Perhaps inevitably, La Mif (‘The Fam’, French slang for ‘family’) has drawn comparisons to Sarah Gavron’s groundbreaking 2019 coming-of-age drama Rocks. It certainly has the same semi-documentarian style and empathetic interest in vulnerable young people on the cusp of adulthood. And its origins are similar too: Fred Baillif's workshop-driven script is the product of two years of research and development, hiring non-actors to tell a fictional story with a strong basis in reality.
But while Rocks and La Mif are cut from similar social-realist cloth, Baillif's film has different motivations. Instead of a working-class community in east London, this drama is set in a Swiss care home for at-risk teenagers, and presents a unique perspective on a daunting social-care crisis — a crucial arm of the welfare state, largely left under-funded and run by indifferent middle managers.
Baillif, a former social-worker himself, gives roughly equal focus to both the kids and the adults looking after them, and its thoughtful structure allots each character their own chapter, with a Rashomon-style breakdown after a key event sends the residents of the home spiralling.
A raw but deeply nourishing watch.
There are some startling performances from this cast of first-timers — especially Kassia Da Costa, as the hot-headed but obviously insecure Novinha. Among the adult cast, it’s Claudia Grob who stands out as Lora, the den mother of the home; her approach is at once firm and gentle, remarkable in her poise, patience and compassion. Yet even she stumbles, when her personal life bleeds into the professional. Even the most stable-seeming people, the film seems to suggest, are more than likely dealing with some broken pieces inside. Nobody is immune from trauma.
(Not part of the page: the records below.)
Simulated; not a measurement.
{"material": "amorphous Ga₀.₇Sc₀.₃O₁.₂₉N₀.₁₄ on Si", "family": "amorphous insulators on silicon, germanium and other cubic channels", "design": {"channel": "Si", "host": "Ga", "guest": "Sc", "share": 0.3, "nitrogen": 0.1}, "what": "one periodic stack of amorphous Ga₀.₇Sc₀.₃O₁.₂₉N₀.₁₄ and Si(001), with two interfaces", "formula": "Ga37Sc16N9O82Si88", "method": "A stack is periodic, with two abrupt interfaces on Si(001), and has no native oxide, interlayer, hydrogen or fixed charge. The insulator has just enough extra anions to take the electrons of the faces' cut bonds. The insulator was melted and quenched between the faces by the learned potential PET-MAD, with every mass set to 25 u, under restraints that keep the channel whole, its back bonds free of anions, the anions apart and the film unpolarised. Then r²SCAN relaxed it for up to about eight steps at one k-point, with the channel's inner planes held, and lined up the two sides by the potentials at their atoms. The insulator's edges are medians over 6 cells of the glass alone, which PET-MAD quenched and r²SCAN relaxed. They are from PBE0 with 1/ε∞ of exact exchange, in one snapshot of PET-MAD's zero-point and 300 K vibrations. The channel's edges are HSE06's at r²SCAN's lattice, with the valence edge raised as spin–orbit coupling raises r²SCAN's. The code is our DFT code, but for the channel's lattice and spin–orbit shift and the glass's ε∞, which are VASP's.", "check_against_measurements": {"summary": "This method failed its check, against internal photoemission from one group on 12 channels and photoemission from seven groups on silicon. Between channels, a change in the insulator's conduction edge over the channel's valence edge was 0.68 eV off (root mean square), where 0.5 was allowed and predicting no change gives 0.70. A change of insulator was 0.69 eV off for electrons, against 0.64, and 0.87 for holes, against 0.92. Without silica, both were about twice as far off as predicting no change. Against internal photoemission, the conduction edges of insulators other than silica lay 0.5 eV too low on silicon, on average, and 0.5 eV too high on germanium. Barriers for holes were 0.7 eV too high on average, and Al₂O₃'s and HfO₂'s on silicon 0.9 to 2.3 eV too high. Nine of the alloy channels weren't compared, SiGe among them. The channel's gap, which the barrier for electrons subtracts, is unchecked, as are the density, the permittivity and the bonds.", "properties": {}}, "caveats": ["The potential feels no long-range field, and it sets where the ions near the interface end up, and 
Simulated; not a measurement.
{"material": "R-3c Fe₂O₃(01-12) on Pnma GdScO₃(110)", "family": "junctions of semiconductors and insulators", "design": {"substrate": "GdScO3", "film": "Fe2O3", "fit": 1}, "method": "One abrupt interface between two stoichiometric slabs in vacuum, at 0 K, with the film strained to the substrate. Indices are on the axes of each space group's standard setting. Each crystal was relaxed beforehand in r²SCAN+rVV10 in VASP. The learned potential PET-MAD ranked its faces and endings, and with D3 chose the arrangement, and but for magnetic metals and some other magnets set the film's thinning and inner displacements and each slab's far face, which DFT holds as they are. r²SCAN+rVV10 in our DFT code (PAW, 480 eV, dipole correction) relaxed up to 6 Å on each side of the interface, and the same atoms of each slab alone, for up to three pairs of endings. The values are those of the pair with the highest work of separation less the cost of its two cuts, which is the potential's less what the bare slabs gain in DFT. Band edges are those of the unstrained bulk crystals in HSE06, plus any spin–orbit shift from r²SCAN in VASP, lined up by the atoms' potentials in each slab's middle, and followed to the interface along any field there.", "check_against_measurements": {"summary": "The valence offsets were compared with published measurements on 103 pairs, whatever face was measured, and the conduction offsets on 40, many of them derived from measured gaps. They were 0.91 and 0.93 eV off (root mean square). Half of the valence offsets were within 0.38 eV, but 19 missed by over 1 eV, and the worst by 3.9 eV. Sorted afterwards, those with a face that is said to be made neutral by a partly filled plane, or with a warning of a field, did no better than predicting no change, and those with a gap of over 6 eV were about 1.2 eV off. The work and the dipole are unchecked. About a fifth of the library was added after this comparison: most of its magnets, ordered alloys and semimetals, every crystal of over 24 atoms, and those with Pr, Nd or a noble gas.", "properties": {"valence offset": {"bar": "missed, with a mean error in a change 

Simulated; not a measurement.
{"series": "Capture at the levels of v_Zn in crystalline InGaZnO₄, with Ga and Zn ordered in rows", "what_changes": "the charge", "about": "These values are gathered from the members' own records, and the series may have further members that aren't given here. A pair of members is compared in the methods that have both. The methods disagree on it if two put it in opposite orders, each by more than any stated margin, and it's otherwise too close to tell if one is within that margin. Signs are counted likewise. A percentage is null where the mean size is within the margin. Agreement between methods doesn't show that they're right.", "quantities": [{"quantity": "the level above the valence band, in eV", "methods_and_checks": ["DFT, in supercells of 120 to 224 sites, with the screened hybrid HSE06, r²SCAN with 1/ε∞ of exact exchange (DD-r²SCAN), the middle-range hybrid HISS and plain r²SCAN. Each has its own band edges and its own curves, along the line between the two charges' minima. A small v is a vacancy. HSE06's levels passed their lab check, missing 55 measured ones, mostly in Si, Ge and GaN, by 0.13 eV on average (10% of the gap), while HISS's and r²SCAN's failed it. HSE06's differences within a host missed by 0.14 eV, nearly their own mean size, its only three in oxides were about 0.4 eV too shallow, and no gate oxide or silicon nitride was checked."], "members": [{"member": "(+1/0)", "note": "0 is never the stable charge. Its own record has further notes.", "HSE06": 1.29, "DD-r²SCAN": 1.86, "HISS": 1.83, "r²SCAN": 0.32}, {"member": "(-1/-2)", "note": "-1 is never the stable charge. Its own record has further notes.", "HSE06": 1.13, "DD-r²SCAN": 1.77, "HISS": 1.67, "r²SCAN": 0.51}], "agreement": {"margin": 0.03, "all methods": {"on_each_member's_sign": {"agree": 2, "disagree": 0}, "on_each_pair's_order": {"agree": 0, "disagree": 1}}, "DD-r²SCAN against HSE06": {"on_each_member's_sign": {"agree": 2, "disagree": 0}, "on_each_pair's_order": {"agree": 1, "disagree": 0}, "mean_difference": 0.605, "mean_absolute_difference_as_percent_of_the_mean_size": 50.0, "mean_absolute_difference_in_changes_between_members_as_percent_of_their_mean_size": 43.8}, "HISS against HSE06": {"on_each_member's_sign": {"agree": 2, "disagree": 0}, "on_each_pair's_order": {"agree": 1, "disagree": 0}, "mean_difference": 0.54, "mean_absolute_difference_as_percent_of_the_mean_size": 44.6, "mean_absolute_difference_in_changes_between_members_as_percent_of_their_mean_size": 0.0}, "r²SCAN against HSE06": {"on_each_member's_sign": {"agree": 2, "disagree": 0}, "on_each_pair's_order": {"agree": 0, "disagree": 1}, "mean_difference": -0.795, "mean_absolute_difference_as_percent_of_the_mean_size": 65.7, "mean_absolute_difference_in_changes_between_members_as_percent_of_their_mean_size": 218.7}}}, {"quantity": "the mean of the two charges' relaxation energies, in eV", "methods_and_checks": ["DFT, in supercells of 120 to 224 sites, with the screened hybrid HSE06, r²SCAN with 1/ε∞ of exact exchange (DD-r²SCAN), the middle-range hybrid HISS and plain r²SCAN. Each has its own band edges and its own curves, along the line between the two charges' minima. A small v is a vacancy. These missed their lab check: 20 in HSE06, mostly in GaN, were too large by 0.17 eV on average (53% of their mean), as an offset and not a factor, though changes within a host were good to 28%."], "members": [{"member": "(+1/0)", "note": "0 is never the stable charge. Its own record has further notes.", "HSE06": 1.41, "DD-r²SCAN": 1.55, "HISS": 1.64, "r²SCAN": 0.99}, {"member": "(-1/-2)", "note": "-1 is never the stable charge. Its own record has further notes.", "HSE06": 0.93, "DD-r²SCAN": 1.14, "HISS": 1.25, "r²SCAN": 0.38}], "agreement": {"margin": 0.03, "all methods": {"on_each_member's_sign": {"agree": 2, "disagree": 0}, "on_each_pair's_order": {"agree": 1, "disagree": 0}}, "DD-r²SCAN against HSE06": {"on_each_member's_sign": {"agree": 2, "disagree": 0}, "on_each_pair's_order": {"agree": 1, "disagree": 0}, "mean_difference": 0.175, "mean_absolute_difference_as_percent_of_the_mean_size": 15.0, "mean_absolute_difference_in_changes_between_members_as_percent_of_their_mean_size": 14.6}, "HISS against HSE06": {"on_each_member's_sign": {"agree": 2, "disagree": 0}, "on_each_pair's_order": {"agree": 1, "disagree": 0}, "mean_difference": 0.275, "mean_absolute_difference_as_percent_of_the_mean_size": 23.5, "mean_absolute_difference_in_changes_between_members_as_percent_of_their_mean_size": 18.7}, "r²SCAN against HSE06": {"on_each_member's_sign": {"agree": 2, "disagree": 0}, "on_each_pair's_order": {"agree": 1, "disagree": 0}, "mean_difference": -0.485, "mean_absolute_difference_as_percent_of_the_mean_size": 41.5, "mean_absolute_difference_in_changes_between_members_as_percent_of_their_mean_size": 27.1}}}, {"quantity": "the classical barrier to capturing an electron, in eV, where the level is in the gap and the curves give one under 2.5", "methods_and_checks": ["DFT, in supercells of 120 to 224 sites, with the screened hybrid HSE06, r²SCAN with 1/ε∞ of exact exchange (DD-r²SCAN), the middle-range hybrid HISS and plain r²SCAN. Each has its own band edges and its own curves, along the line between the two charges' minima. A small v is a vacancy. These missed their lab check: half of 16 in HSE06 were 0.12 to 2.3 eV where the measured activation energy is under 0.09, so a high one doesn't show that the real capture is slow."], "members": [{"member": "(+1/0)", "note": "0 is never the stable charge. Its own record has further notes.", "HSE06": 0.0, "DD-r²SCAN": 0.05, "HISS": 0.04, "r²SCAN": 0.01}, {"member": "(-1/-2)", "note": "-1 is never the stable charge. Its own record has further notes.", "HSE06": 0.12, "DD-r²SCAN": 0.22, "HISS": 0.2, "r²SCAN": 0.41}], "agreement": {"margin": 0.03, "all methods": {"on_each_member's_sign": {"agree": 1, "disagree": 0, "too_close_to_tell": 1}, "on_each_pair's_order": {"agree": 1, "disagree": 0}}, "DD-r²SCAN against HSE06": {"on_each_member's_sign": {"agree": 1, "disagree": 0, "too_close_to_tell": 1}, "on_each_pair's_order": {"agree": 1, "disagree": 0}, "mean_difference": 0.075, "mean_absolute_difference_as_percent_of_the_mean_size": 125.0, "mean_absolute_difference_in_changes_between_members_as_percent_of_their_mean_size": 41.7}, "HISS against HSE06": {"on_each_member's_sign": {"agree": 1, "disagree": 0, "too_close_to_tell": 1}, "on_each_pair's_order": {"agree": 1, "disagree": 0}, "mean_difference": 0.06, "mean_absolute_difference_as_percent_of_the_mean_size": 100.0, "mean_absolute_difference_in_changes_between_members_as_percent_of_their_mean_size": 33.3}, "r²SCAN against HSE06": {"on_each_member's_sign": {"agree": 1, "disagree": 0, "too_close_to_tell": 1}, "on_each_pair's_order": {"agree": 1, "disagree": 0}, "mean_difference": 0.15, "mean_absolute_difference_as_percent_of_the_mean_size": 250.0, "mean_absolute_difference_in_changes_between_members_as_percent_of_their_mean_size": 233.3}}}, {"quantity": "the classical barrier to capturing a hole, in eV, where the level is in the gap and the curves give one under 2.5", "methods_and_checks": ["DFT, in supercells of 120 to 224 sites, with the screened hybrid HSE06, r²SCAN with 1/ε∞ of exact exchange (DD-r²SCAN), the middle-range hybrid HISS and plain r²SCAN. Each has its own band edges and its own curves, along the line between the two charges' minima. A small v is a vacancy. These missed their lab check: half of 16 in HSE06 were 0.12 to 2.3 eV where the measured activation energy is under 0.09, so a high one doesn't show that the real capture is slow."], "members": [{"member": "(+1/0)", "note": "0 is never the stable charge. Its own record has further notes. HSE06's rests on an extended curve.", "HSE06": 0.0, "DD-r²SCAN": 0.05, "HISS": 0.01, "r²SCAN": 0.07}, {"member": "(-1/-2)", "note": "-1 is never the stable charge. Its own record has further notes. HSE06's rests on an extended curve.", "HSE06": 0.04, "HISS": 0.06, "r²SCAN": 0.02}], "agreement": {"margin": 0.03, "all methods": {"on_each_member's_sign": {"agree": 0, "disagree": 0, "too_close_to_tell": 2}, "on_each_pair's_order": {"agree": 0, "disagree": 1}}, "HISS against HSE06": {"on_each_member's_sign": {"agree": 1, "disagree": 0, "too_close_to_tell": 1}, "on_each_pair's_order": {"agree": 1, "disagree": 0}, "mean_difference": 0.015, "mean_absolute_difference_as_percent_of_the_mean_size": null, "mean_absolute_difference_in_changes_between_members_as_percent_of_their_mean_size": 25.0}, "r²SCAN against HSE06": {"on_each_member's_sign": {"agree": 0, "disagree": 0, "too_close_to_tell": 2}, "on_each_pair's_order": {"agree": 0, "disagree": 1}, "mean_difference": 0.025, "mean_absolute_difference_as_percent_of_the_mean_size": null, "mean_absolute_difference_in_changes_between_members_as_percent_of_their_mean_size": 225.0}}}]}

Despite this, it’s not always an uncomfortable watch: yes, suicide, rape, domestic abuse and grief are among the subjects tackled, and you’re not left with a sense that there will be happy endings for many of those involved. But Baillif finds snippets of joy among the gloom — a sequence where a couple of teenagers nick an old bloke’s shopping trolley is strangely uplifting — and the lively, energetic performances from the inexperienced cast, many of them still school-age, makes for an engaging experience.
The result is a raw but deeply nourishing watch: by the end, they all feel like members of your own deeply dysfunctional but genuinely loving family.